News (USA)

Trump Administration could roll back transgender inmate protections

Trump Administration could roll back transgender inmate protections
Jeff Sessions arriving at Donald Trump's Inauguration in 2017. Photo: Wikimedia Commons/Dominique A. Pineiro

The Department of Justice (DOJ), led by Attorney General Jeff Sessions, has indicated that it is considering reversing protections for transgender prisoners created during the Obama Administration.

In a federal lawsuit, four cisgender, evangelical Christian women in a federal prison in Texas are suing, arguing that transgender protections violate their rights to privacy and religious freedom and put them in dangerous conditions.

At issue are DOJ guidelines released in 2012 regarding protections for LGBTQ people in the Prison Rape Elimination Act, as well as a training manual for prison workers released at the end of Barack Obama’s second term. The documents contain numerous rules and guidelines for federal prisons, instructing them to decide where transgender people are housed on a case-by-case basis instead of only looking at the sex on an inmate’s birth certificate and to ensure transgender inmates have access to health care, among other things.

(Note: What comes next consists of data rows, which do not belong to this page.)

The initial uptake of bis(ethylbenzene)molybdenum with no inhibitor on 2×1 reconstruction of Si(100) saturated with one H per dimer atom, compared against amorphous SiO2 carrying 4.1 OH per nm² (precursor partial pressure 10 Pa) was studied in transition-state theory on HSE06-D3(BJ)//r2SCAN+rVV10 (no better than guessing on published processes) (remark: r2SCAN+rVV10 missed its lab check on sticking probabilities; first steps on ideal surfaces, not a film's selectivity; one patch of a glass that a learned potential made; the limits are for a further step that takes 1 s or no time; the slab has a lower form; this approach missed its lab check on selectivity; uptake on H-terminated Si is rough; uptake on SiO2 is rough), where its lower limit of log₁₀[r_uptake(H-terminated Si)/r_uptake(SiO2)] at 150 °C equals -12.7, its lower limit of log₁₀[r_uptake(H-terminated Si)/r_uptake(SiO2)] at 250 °C equals -12.8, its lower limit of log₁₀[r_uptake(H-terminated Si)/r_uptake(SiO2)] at 350 °C equals -11.0, its log10 uptake rate ratio (H-terminated Si/SiO2, 150 °C, upper bound) equals -5.3, its log10 uptake rate ratio (H-terminated Si/SiO2, 250 °C, upper bound) equals -1.6 and its log10 uptake rate ratio (H-terminated Si/SiO2, 350 °C, upper bound) equals 0.9.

Simulation summary

Ga2RhZr2 (P4/mbm) | DFT (r2SCAN) | formation enthalpy: -0.79 eV per atom
AlPtFeTi (F-43m) | DFT (r2SCAN) | Ti 3d partial density of states at the Fermi level per eV per Ti atom: 0.35 | Fe 3d partial density of states at the Fermi level per eV per Fe atom: 0.45 | Pt 5d partial density of states at the Fermi level per eV per Pt atom: 0.15 | Al 3p partial density of states at the Fermi level per eV per Al atom: 0.15
YRbSeS (P63mc) | r2SCAN+rVV10 | electron DOS mass mde: 1.4 m₀ | effective density of states in the conduction band at 300 K: 4e+19 cm^-3 | spacing of the two lowest CBs: 0.22 eV | hole effective mass: 1.0 m₀ | hole density-of-states effective mass: 3.3 m₀ | hole effective density of states (Nv) at 300 K: 1.5e+20 cm^-3
HgPbLi2Br6 (R3) | r2SCAN+rVV10 | formation enthalpy: -1.13 eV per atom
rVV10 run on Ca6SO2F6 in #162 finished: V/N = 15.1 Å3/atom
HSE12 run on Ag8Ni in #139 finished: V/N = 16.9 Å3/atom
LDA run on Ca3Mg2Au2P4 in #164 finished: V/N = 20.2 Å3/atom
SevenNet-0 (machine-learned potential) run on B3AlNP3 in #38 finished: V/N = 11.4 Å3/atom
PET-OMat-S (machine-learned potential) run on Cd2ZnS2Te in #156 finished: V/N = 27.3 Å3/atom
r²SCAN+D3(BJ) run on PdSe2 in Fd-3m finished: V/N = 22.7 Å3/atom; vs experimental value: PdSe2 (Pbca): volume 21.20 Å³/atom (diffraction)
PBEsol run on CaSc2CSn in #123 finished: V/N = 19.8 Å3/atom
HSE06 run on Ba3Mg2Cu2Sb4 in #164 finished: V/N = 30.6 Å3/atom
MACE-MPA-0 (machine-learned potential) run on SrSiS3 in #221 finished: V/N = 20.4 Å3/atom
HSE06+D3 run on BiCl3 in Pmmn finished: V/N = 30.1 Å3/atom; vs experimental value: BiCl3 (Pna21): volume 27.58 Å³/atom (diffraction)
r2SCAN run on In5GaAl2N2P6 in #8, under uniaxial strain of +2% in the [001] direction finished: V/N = 21.2 Å3/atom
WC run on β-PbO2, +2% biaxial strain parallel to (001) finished: V/N = 14.4 Å3/atom; vs experimental value: unstrained PbO2 (P42/mnm): volume 13.87 Å³/atom (diffraction)
r2SCAN run on ordered Al0.5Ga0.5N in #164 finished: V/N = 8.8 Å3/atom
LDA run on Cs4RbKSb2 in #187 finished: V/N = 45.1 Å3/atom
vdW-DF3-opt2 run on rocksalt CdTe in #225, +0.75% biaxial strain parallel to (111) finished: V/N = 27.9 Å3/atom; vs experimental value: unstrained CdTe (F-43m): volume 34.01 Å³/atom (diffraction)
r2SCAN run on CsBrCl2 in #194 finished: V/N = 51.1 Å3/atom
EAM (force field) run on Ni5PtAl2 in #139 finished: V/N = 12.4 Å3/atom
GFN1-xTB (tight binding) run on In3Ga4SbAs6 in #8, +2% biaxial strain parallel to (001) finished: V/N = 25.7 Å3/atom
HSE06 run on LiHgPS4 in #82 finished: V/N = 23.7 Å3/atom
SevenNet-0 (machine-learned potential) run on Co2Al5 in #194, -0.8% biaxial strain parallel to (11-20) finished: V/N = 13.8 Å3/atom; vs experimental value: unstrained Co2Al5 (P63/mmc): volume 13.67 Å³/atom (diffraction)
SevenNet-0+D3(BJ) (machine-learned potential) run on GaSBr in #38 (remark: doubtful: it relaxed to a cell whose proportions differ from the given one's by over 8%) finished: V/N = 28.0 Å3/atom
PBEsol run on La4PtO8 in #65 finished: V/N = 14.1 Å3/atom
LDA run on InAt in #225 finished: V/N = 39.7 Å3/atom
vdW-DF2 run on Al4Te4BrClI2 in P1 finished: V/N = 38.8 Å3/atom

{"compound": "La2BiAlO6", "space_group": "P4/mmm", "method": "PBEsol", "mean atomic volume [Å^3/atom]": 14}
{"compound": "Ba2 Ca1 Ir1 O6", "space_group": "#225", "system": "+0.8% uniaxial strain along [001]", "method": "PBE", "remark": "not the ground state", "mean atomic volume [Å^3/atom]": 15, "measured": "unstrained Ba2 Ca1 Ir1 O6 (Fm-3m): volume = 14.63 Å³/atom (298 K, diffraction)"}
When AcSBr (space group P4/nmm) (uniaxial strain ε = -2.4% along [001]) is calculated with r2SCAN meta-GGA, the lattice constant a is 5.153 angstrom, the c-axis lattice parameter is 7.163 angstrom, the mass density is 5.919 g/cm3, the average nearest-neighbour interatomic distance is 3.087 angstrom, the minimum first-shell distance around S is 2.963 angstrom and the maximum first-shell S–neighbour separation r_max is 2.963 angstrom.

According to the manual, transgender and intersex inmates’ “views with respect to his/her own safety must be given serious consideration” by prisons.

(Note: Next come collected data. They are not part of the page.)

Simulation summary

compound; space group; theory; remark; E_f [eV per atom]; measured
tetragonal MnCoCu2Te4; P-42m; PET-OMat-S (machine-learned potential); -; -0.1; -
orthorhombic CoNiFe6; Cmmm; HSE; doubtful: it includes the strain energy of another functional's geometry; 0.0; -
TaNbW2; Fm-3m; WC; -; -0.1; -
trigonal KMoOsO6; P-31m; r²SCAN; -; -1.7; -
hexagonal Zr3S; P6322; GGA-PBEsol; -; -0.8; -
trigonal InAlWO6; P-31c; GGA-PBEsol; -; -2.3; -
Hf2MoCd; P4/mmm; OFR2; -; -0.1; -
trigonal Ga2AlN2P; P3m1; PET-MAD-S 1.6 (machine-learned potential); -; -0.6; -
orthorhombic Sc4PdPtAl2; Pmm2; PET-OMat-S (machine-learned potential); -; -0.7; -
tetragonal Pb2MgSeTe2; I4/mmm; HSE; doubtful: it includes the strain energy of another functional's geometry; -0.6; -
monoclinic K6Na6BiSb3; Cm; GGA-PBEsol; -; -0.4; -
triclinic C10H2F4O2S; P-1; PBEsol+D3(BJ); -; -0.4; -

“Transgender inmates are currently facing inconsistent treatment across the country, between different facilities and even different staff members,” GLAD’s Jennifer Levi said of the manual in January. “So I look at this as a positive step to making sure these policies get implemented.”

The DOJ’s response to the lawsuit, though, indicates that they are looking at reversing these protections. The response did not defend the policies themselves, but instead argued that the plaintiffs “have not exhausted their administrative remedies” available under current law and that the plaintiffs have not met their burden of proof that their safety has been threatened.

About the policies themselves, the DOJ’s response said that the new director of the Bureau of Prisons, who has not yet taken office, “will evaluate the issues in this case and how the challenged regulation and policies apply to Plaintiffs.”

The case is being heard by judge Reed O’Connor, who has already issued an injunction preventing the Department of Health and Human Services from enforcing anti-discrimination rules protecting transgender people in health care.